Question:
Show that the system
\begin{align}
\frac{dx}{dt} & = 10x-0.1xy-0.02x^2+1 \\
\frac{dy}{dt} & = -10y+0.1xy+1
\end{align}
has no periodic orbits
Attempt:
The first thing I tried was the Bendixson-Dulac Theorem, but I have yet to find the right function for it.
Next, I tried to perform linear analysis. There are three fixed points, one of which is a stable spiral whilst the other two are saddles.
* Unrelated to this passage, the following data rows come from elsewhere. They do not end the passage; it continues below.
Task: estimate the r²SCAN+D3(BJ) result for SrB6 (Pm-3m) (-0.75% uniaxial strain along [110]).
Answer: E_strain 0.499 meV atom⁻¹ and applied uniaxial stress (σ > 0 for tension) -1.817 GPa

Q: What does MS1 give for orthorhombic ZnSiO₃ (No. 72) (uniaxial [001] strain of +2%, laterally clamped)?
A: The E_strain is 5.417 meV atom⁻¹ and the applied uniaxial stress (σ > 0 for tension) is 6.171 GPa.

Q: What does r²SCAN+D3(BJ) give for rhombohedral SnS₂ (No. 166) (-2.4% [11̄00] uniaxial strain)?
A: The E_strain is 5.418 meV atom⁻¹ and the applied uniaxial stress (σ > 0 for tension) is -3.090 GPa.

Q: What does PET-OMat-S+D3(BJ) (machine-learned potential) give for trigonal ZnHg₂Cd₃Te₆ (No. 156) (+2.4% biaxial strain in (0001), no Poisson relaxation)?
A: The E_strain is 10.44 meV atom⁻¹ and the average of the two in-plane principal stresses (tension taken as positive) is 1.965 GPa.

Task: estimate the PET-OMat-S (machine-learned potential) result for rhombohedral ordered Hf₀.₇₅Ti₀.₂₅Fe₂ (No. 160) (-1.5% equibiaxial strain in (101̄0)).
Answer: E_strain 4.395 meV atom⁻¹ and average of the two in-plane principal stresses (tension taken as positive) -3.462 GPa

Q: What does PET-OMAD-S (machine-learned potential) give for triclinic Hg₂SnZn₃S₆ (No. 1) (-2.4% [100] uniaxial strain)?
A: The E_strain is 1.833 meV atom⁻¹ and the applied uniaxial stress (σ > 0 for tension) is -0.991 GPa.

Task: estimate the PET-OMat-S (machine-learned potential) result for orthorhombic Co₅RuW₂ (No. 38) (+1.5% [010] uniaxial strain).
Answer: E_strain 2.919 meV atom⁻¹ and applied uniaxial stress (σ > 0 for tension) 5.161 GPa

Task: estimate the SCAN+rVV10 result for β-PbO₂ (+3% biaxial strain in (001), no Poisson relaxation).
Answer: E_strain 17.28 meV atom⁻¹ and average of the two in-plane principal stresses (tension taken as positive) 6.887 GPa

Q: What does PET-OMat-S (machine-learned potential) give for monoclinic Pd₂Cr (No. 11) (+2.4% biaxial strain in (001), no Poisson relaxation)?
A: The E_strain is 13.59 meV atom⁻¹ and the average of the two in-plane principal stresses (tension taken as positive) is 5.714 GPa.

Task: estimate the GFN1-xTB (tight binding) result for rhombohedral TiV₄C₅ (No. 166) (+2% equibiaxial strain in (0001)).
Answer: E_strain 9.460 meV atom⁻¹ and average of the two in-plane principal stresses (tension taken as positive) 7.844 GPa

Task: estimate the r²SCAN result for monoclinic Mo₄MgCa₃O₁₆ (No. 5) (+3% [001]/[010] shear strain).
Answer: E_strain -0.778 meV atom⁻¹ and shear stress σs -0.364 GPa

Task: estimate the MACE-MPA-0 (machine-learned potential) result for hexagonal PdCo₇ (No. 187) (+0.5% equibiaxial strain in (101̄0)).
Answer: E_strain 0.622 meV atom⁻¹ and average of the two in-plane principal stresses (tension taken as positive) 1.714 GPa

Q: What does MACE-MPA-0 (machine-learned potential) give for orthorhombic Co₂FeB (No. 62) (+1% equibiaxial strain in (100))?
A: The E_strain is 1.855 meV atom⁻¹ and the average of the two in-plane principal stresses (tension taken as positive) is 3.110 GPa.

Q: What does PET-OMat-S (machine-learned potential) give for orthorhombic Mo₂W₃Ta₃ (No. 71) (-1.2% [001] uniaxial strain)?
A: The E_strain is 1.748 meV atom⁻¹ and the applied uniaxial stress (σ > 0 for tension) is -2.773 GPa.

Task: estimate the PET-MAD-S 1.6+D3(BJ) (machine-learned potential) result for monoclinic Al₃InP₂SbAs (No. 8) (-1% equibiaxial strain in (100)).
Answer: E_strain 2.251 meV atom⁻¹ and average of the two in-plane principal stresses (tension taken as positive) -1.506 GPa

Q: What does PET-OMAD-S (machine-learned potential) give for orthorhombic PdMo (No. 51) (+3% equibiaxial strain in (100))?
A: The E_strain is 31.27 meV atom⁻¹ and the average of the two in-plane principal stresses (tension taken as positive) is 10.61 GPa.

Task: estimate the PET-OMat-S+D3(BJ) (machine-learned potential) result for NaCaLuH6 (P-6) (-0.8% biaxial strain in the (11-20) plane).
Answer: E_strain 0.561 meV atom⁻¹ and average of the two in-plane principal stresses (tension taken as positive) -1.073 GPa

Task: estimate the SCAN result for Heusler AlFe₂V (-1% equibiaxial strain in (001)).
Answer: E_strain 4.233 meV atom⁻¹ and average of the two in-plane principal stresses (tension taken as positive) -5.878 GPa

Task: estimate the LDA result for monoclinic Al₂GaP₃ (No. 9) (uniaxial [100] strain of +2%, laterally clamped).
Answer: E_strain 3.945 meV atom⁻¹ and applied uniaxial stress (σ > 0 for tension) 3.198 GPa

Task: estimate the MACE-MPA-0 (machine-learned potential) result for orthorhombic MgAsP (No. 21) (+1.5% [001]/[010] shear strain).
Answer: E_strain 0.309 meV atom⁻¹ and shear stress σs 0.290 GPa

Task: estimate the MACE-MPA-0 (machine-learned potential) result for orthorhombic Ge₂Si₁₁C (No. 44) (+2.4% equibiaxial strain in (100)).
Answer: E_strain 11.67 meV atom⁻¹ and average of the two in-plane principal stresses (tension taken as positive) 3.947 GPa

Task: estimate the r²SCAN+D3(BJ) result for trigonal SnHfS₂Te₂ (No. 164) (-1% equibiaxial strain in (0001)) (remark: doubtful).
Answer: E_strain 2.139 meV atom⁻¹

Task: estimate the PET-OMat-S (machine-learned potential) result for tetragonal RuV₇ (No. 139) (-4.5% [001] uniaxial strain).
Answer: E_strain 20.45 meV atom⁻¹ and applied uniaxial stress (σ > 0 for tension) -11.02 GPa

Q: What does GGA-PBEsol give for γ-Ti₃O₅ (No. 15) (+1.5% [010]/[100] shear strain)?
A: The E_strain is 0.564 meV atom⁻¹ and the shear stress σs is 1.099 GPa.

Unfortunately, this is not enough (I think) to conclude that there should be no periodic solutions, since there may be a limit cycle around the stable spiral.
Any hints?
(Note: It doesn't have to be a completely mathematically rigorous proof. A wordy argument providing good intuition would be great. Thanks!)
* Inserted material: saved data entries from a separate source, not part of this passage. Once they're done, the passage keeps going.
First-principles data

* RP Sr5Ti4O13, (001) film at +2% biaxial strain, space group Cmc21, the ideal Ruddlesden-Popper cell's axes a ≤ b: r2SCAN+rVV10 (remark: not checked against measurements) cell parameter a 3.971 Å, unit cell parameter b 3.971 Å, lattice parameter c 35.405 Å, V/Z 279.09 Å³, average cation–anion–cation bond angle between linked octahedra 172.9 °
* sphalerite-type GaN with Zn and Hf occupying 16.7% and 16.7% of the cation sublattice, respectively, stress-free, Ga32Zn8Hf8N48 SQS supercell, one configuration: PBEsol (remark: not checked against measurements) unit-cell parameter a 4.581 Å
* wurtzite Al0.83Sc0.17N with Gd on 12.5% of the cation sites, stress-free, one quasi-random Al34Sc8Gd6N48 cell: PBEsol (remark: not checked against measurements) unit-cell parameter a 3.286 Å, lattice constant c 5.059 Å
* AuCu3-type ScGa3: r2SCAN a-axis lattice constant 4.073 Å; vs lab value: a = 4.092 Å (cubic AuCu3-type, powder X-ray diffraction)
* polar orthorhombic (Pca21) ZrO2 with Y on 6.25% of the cation sites, Ge on 3.12% of the cation sites and compensating vacancies on 1.56% of the O sites, stress-free, one quasi-random Zr29Y2GeO63 cell: r2SCAN+rVV10 (remark: not checked against measurements) unit-cell parameter a 5.269 Å, b-axis lattice parameter 5.079 Å, lattice constant c 5.107 Å
* Pca2₁ HfO2 with 6.25% Sc on cation sites, compensated by vacancies on 1.56% of O sites, (001) film, -1% biaxial strain, one Hf30Sc2O63 SQS: LDA (remark: not checked against measurements) unit-cell parameter a 5.123 Å, b-axis lattice parameter 4.927 Å, lattice constant c 5.043 Å
* Pca2₁ ZrO2 with 18.8% Yb on cation sites, compensated by vacancies on 4.69% of O sites, stress-free, Zr26Yb6O61 SQS supercell, one configuration: HSE06 (remark: not checked against measurements; the polar phase is strongly distorted) unit-cell parameter a 5.235 Å, b-axis lattice parameter 5.121 Å, lattice constant c 5.140 Å
* rock salt AlN with Sc on 50% of the cation sites, stress-free, one quasi-random Al24Sc24N48 cell: LDA unit-cell parameter a 4.248 Å
* zinc blende GaN with Ca on 16.7% of the cation sites and Ta on 8.33% of the cation sites, stress-free, one quasi-random Ga36Ca8Ta4N48 cell: r2SCAN (remark: not checked against measurements) unit-cell parameter a 4.651 Å
* wurtzite Al0.75Sc0.25N doped with 8.33% B on the cation sites, (0001) film, -1% biaxial strain, one Al32Sc12B4N48 SQS: PBEsol (remark: not checked against measurements) unit-cell parameter a 3.179 Å, lattice constant c 5.002 Å
* layered hexagonal phase of Al0.67Sc0.33N with a lutetium cation fraction of 2.08%, constrained to stay flat, stress-free, Al31Sc16LuN48 SQS supercell, one configuration: r2SCAN (remark: not checked against measurements) unit-cell parameter a 3.448 Å, lattice constant c 4.298 Å
* La,Gd-codoped polar orthorhombic (Pca2_1) Hf0.5Zr0.5O2 with La on 3.12% and Gd on 3.12% of the cation sites and compensating vacancies on 1.56% of the O sites, stress-free, Hf15Zr15LaGdO63 SQS supercell, one configuration: LDA (remark: not checked against measurements) unit-cell parameter a 5.216 Å, b-axis lattice parameter 5.015 Å, lattice constant c 5.049 Å
* zinc and tungsten co-doped AlN, hexagonal BN-like polymorph with planarity enforced, 6.25% and 2.08% of cation sites respectively, stress-free, Al44Zn3WN48 SQS supercell, one configuration: r2SCAN+rVV10 (remark: not checked against measurements) unit-cell parameter a 3.300 Å, lattice constant c 4.187 Å
* wurtzite GaN doped with 25% Sc on the cation sites, (0001) film, +1% biaxial strain, one Ga36Sc12N48 SQS: PBEsol (remark: not checked against measurements) unit-cell parameter a 3.301 Å, lattice constant c 5.149 Å
* wurtzite AlN with Zr on 6.25% of the cation sites and compensating vacancies on 2.08% of the cation sites, stress-free, one quasi-random Al44Zr3N48 cell: r2SCAN+rVV10 (remark: not checked against measurements) unit-cell parameter a 3.149 Å, lattice constant c 4.957 Å
* Pca2₁ HfO2 with 6.25% Gd on cation sites, compensated by vacancies on 1.56% of O sites, (111) film, -1% biaxial strain, one Hf30Gd2O63 SQS: PBEsol (remark: not checked against measurements) unit-cell parameter a 5.219 Å, b-axis lattice parameter 5.020 Å, lattice constant c 5.067 Å
* rutile TiO2 with 2 Sc_Ti and 1 V_O per 8-f.u. cell, (101) film strained to lattice-match RuO2, minimum-energy configuration among those sampled, P1 space group, ideal rutile coordinate system: LDA (remark: not checked against measurements) cell parameter a 4.582 Å, unit cell parameter b 4.433 Å, lattice parameter c 3.047 Å, V/Z 30.87 Å³, maximum angular distortion of the unit cell from 90° 3.2 °
* halite-type Al0.83Sc0.17N with gadolinium replacing 4.17% of the host cations, stress-free, Al38Sc8Gd2N48 SQS supercell, one configuration: LDA (remark: not checked against measurements) unit-cell parameter a 4.151 Å
* Be-doped rocksalt Al0.75Sc0.25N with 18.8% cation substitution and charge-compensating vacancies on 6.25% of the nitrogen sites, stress-free, Al27Sc12Be9N45 SQS supercell, one configuration: PBEsol (remark: not checked against measurements) unit-cell parameter a 4.168 Å
* AuCu3-type ScPd3: RPBE a-axis lattice constant 4.0452 Å; vs lab value: a = 3.958 Å (diffraction)
* rutile TiO2 with 1 La_Ti and 1 H_i per 8-f.u. cell, stress-free P1 cell, most stable atomic arrangement found, axes from the ideal rutile unit cell (a ≤ b): PBEsol (remark: not checked against measurements; the rutile cell is partly reconstructed) cell parameter a 4.938 Å, unit cell parameter b 5.009 Å, lattice parameter c 2.965 Å, V/Z 36.13 Å³, maximum angular distortion of the unit cell from 90° 9.8 °
* layered hexagonal (held flat) GaN with Zn on 25% of the cation sites and Si on 25% of the cation sites, stress-free, one quasi-random Ga24Zn12Si12N48 cell: PBEsol (remark: not checked against measurements) unit-cell parameter a 3.264 Å, lattice constant c 4.634 Å
* PdCd in P4/mmm: r2SCAN a-axis lattice constant 3.0371 Å, lattice parameter c 3.6675 Å; vs lab value: a = 3.032, c = 3.623 Å (296 K, powder XRD)
* wurtzite Al0.83Sc0.17N doped with 2.08% Gd on the cation sites, stress-free, Al39Sc8GdN48 SQS supercell, one configuration: r2SCAN+rVV10 (remark: not checked against measurements) unit-cell parameter a 3.192 Å, lattice constant c 5.027 Å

This is what the phase plane looks like:
The red and green lines are the $x$– and $y$– nullclines respectively.
Best Answer
Making
$$ X = x-t\\ Y = y-t $$
we have the equivalent system
$$ \dot X = (a+b y + c x)x\\ \dot Y = (d+e x)y $$
so for $\dot X = 0$ and $\dot Y = 0$ we have that the axes $x=0$ and $y = 0$ are orbits.
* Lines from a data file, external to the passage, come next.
DFT results

[r²SCAN] Ga2Ni3Zr [P6_3/mmc]: volume per atom = 13.6 Å³/atom
[r²SCAN] GdCo3ZnB [P6/mmm], (11-22) surface: E_surf = 1.92 J/m^2
[a photodiode's simulation (drift-diffusion, with HSE06's gap and carriers and r²SCAN+rVV10's spectrum)] Bi2SeS2 [R-3m]: bandwidth (BW) as a photodiode = 13.76 GHz, bandwidth-efficiency product = 12.07 GHz, photocurrent density at saturation = 14393.9 A/cm², QE (λ = 940 nm) = 88 %
[rev-vdW-DF2] BiTeS4 [P2/m]: net spin moment = 0.00 μ_B/atom
[r²SCANh] ZnCa5O6 [C2/m]: high-frequency dielectric constant ε∞ = 3.58, lowest zone-centre optical mode frequency = 49 cm⁻¹, highest zone-centre vibrational frequency including the LO shift = 586 cm⁻¹
[perturbation theory (r²SCAN)] α-As2Te3: ε∞ (AMSET input) = 29.5
[r²SCAN] BeLuGe [P-6m2], (0001) surface plane: E_surf = 2.00 J/m^2
[r²SCAN+rVV10] Pr2NBr2F [Ibam], (010) surface: E_surf = 0.28 J/m^2
[r²SCAN] Cr3B2 [P4/mbm]: net spin moment = 0.00 μ_B/atom
[r²SCAN+rVV10] ordered Mg0.5Zn0.5Te [P-4m2]: lattice thermal conductivity κa at 300 K from r2SCAN BTE calculations = 12.40 W/mK, BTE-calculated b-direction phonon thermal conductivity κph at 300 K in r2SCAN = 12.40 W/mK, lattice thermal conductivity along the c axis at 300 K (BTE, r2SCAN) = 10.64 W/mK, mean free path above which phonons carry half of the heat at 300 K (Boltzmann transport, r²SCAN) = 228.5 nm, isotropic average of the lattice thermal conductivity tensor at 300 K without isotopic disorder (phonon Boltzmann equation, r2SCAN meta-GGA) = 12.25 W/mK, four-phonon scattering fraction for heat-carrying modes at 300 K from the Boltzmann transport equation with r2SCAN = 21.1 %
[r²SCAN] HfNbSn [Cmce]: theoretical band gap Eg = 0.00 eV
[r²SCAN] ordered Mg0.5Cd0.5Ag [Fm-3m], (331) surface plane (remark: perhaps lowered by a distortion): E_surf = 0.97 J/m^2
[r²SCAN+rVV10] TaHfSe [P4/nmm], (001) surface plane: work function φ = 4.05 eV
[r²SCAN with independent particles and HSE06's gap] wolframite TaInO4 [P2/c], gap: HSE06, wavelength: 589, thickness: 500: difference in optical absorption threshold between polarizations = 0.13 eV, absorption coefficient at 589 nm = 0.00 per μm, maximum theoretical power conversion efficiency (PCE) of a solar absorber layer 500 nm thick = 0.0 %, IPA optical dielectric constant = 4.23, Abbe number Vd = 35.8
[r²SCAN] Hf3SiN [Cmcm], (130) surface plane: E_surf = 1.78 J/m^2
[HSE06, on the structure from r²SCAN] double perovskite WCaSr2O6 [P2_1/c]: ε∞ (HSE06) = 3.78
[r²SCAN+U] MgBr2 [P-3m1]: net spin moment = 0.00 μ_B/atom
[Meep, on r²SCAN] Co6Pa2B [Fm-3m], gap: HSE06: two-pitch best-focus delta of the mask = 11.3 nm, contrast for dense lines and spaces on the mask = 92.7 %
[HSE06] W2ScAgO8 [C2/m]: E_f = -2.20 eV/atom
[time-dependent r²SCAN] Al5RhTi [P4/mmm]: main peak position of the TDDFT energy-loss function = 17.0 eV
[phonons alone in r²SCAN, at 300 K] Zn2Ca2Si3 [Cmcm]: electronic mean free path ℓ at T = 300 K calculated with r²SCAN = 5.6 nm
[Boltzmann equation in the hybrid HSE06, with Si's mass set to 116.2] chalcopyrite MgSiAs2 [I-42d], temperature: 300, mass of: Si, mass: 116.2: average lattice thermal conductivity at 300 K from the Boltzmann transport equation (HSE06, mass of one element changed) = 14.55 W/mK, maximum directional κ_lat at T = 300 K from the phonon BTE with HSE06 force constants and an artificial mass for one element = 15.47 W/mK, HSE06 Boltzmann-transport lattice thermal conductivity κl along the poorest-conducting direction at 300 K after mass substitution on one element = 14.09 W/mK, HSE06 BTE anisotropy factor of κ_lat (max/min over directions) at T = 300 K with the mass of one atomic species changed = 1.10, HSE06-BTE mean phonon thermal conductivity κph at 300 K with no isotope disorder and the mass of one element substituted = 14.76 W/mK, average phonon linewidth-to-frequency ratio at 300 K from the HSE06 Boltzmann transport equation with the mass of one element altered = 0.62 %
[HSE06] HgNa3F7 [P1]: theoretical smallest valence-to-conduction band separation at the same k-point = 1.36 eV
[r²SCAN+rVV10] BeHg4S5 [I-4]: density = 7.11 g/cm³, energy relative to competing phases = 50 meV per atom, cohesive energy = 2.61 eV/atom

now proposing a test function $\phi(\eta,\mu) = \eta^{\alpha}\mu^{\beta}$ and proceeding according to the Bendixson-Dulac tecnique
$$ (\phi(x,y)\dot X)_x + (\phi(x,y)\dot Y)_y = \phi(x,y)\left((2 + \alpha) c + (1 + \beta) e)x+b(1 + \alpha) y+a + a \alpha + d + \beta d\right) $$
now choosing conveniently $\alpha = -1, \beta = -\frac{c+e}{e}$ we get at
$$ (\phi(x,y)\dot X)_x + (\phi(x,y)\dot Y)_y = -\frac{c d}{e}\phi(x,y) \ne 0 $$
inside the quadrants defined by $x=0$ and $y = 0$. Concluding that there are no limit cycles.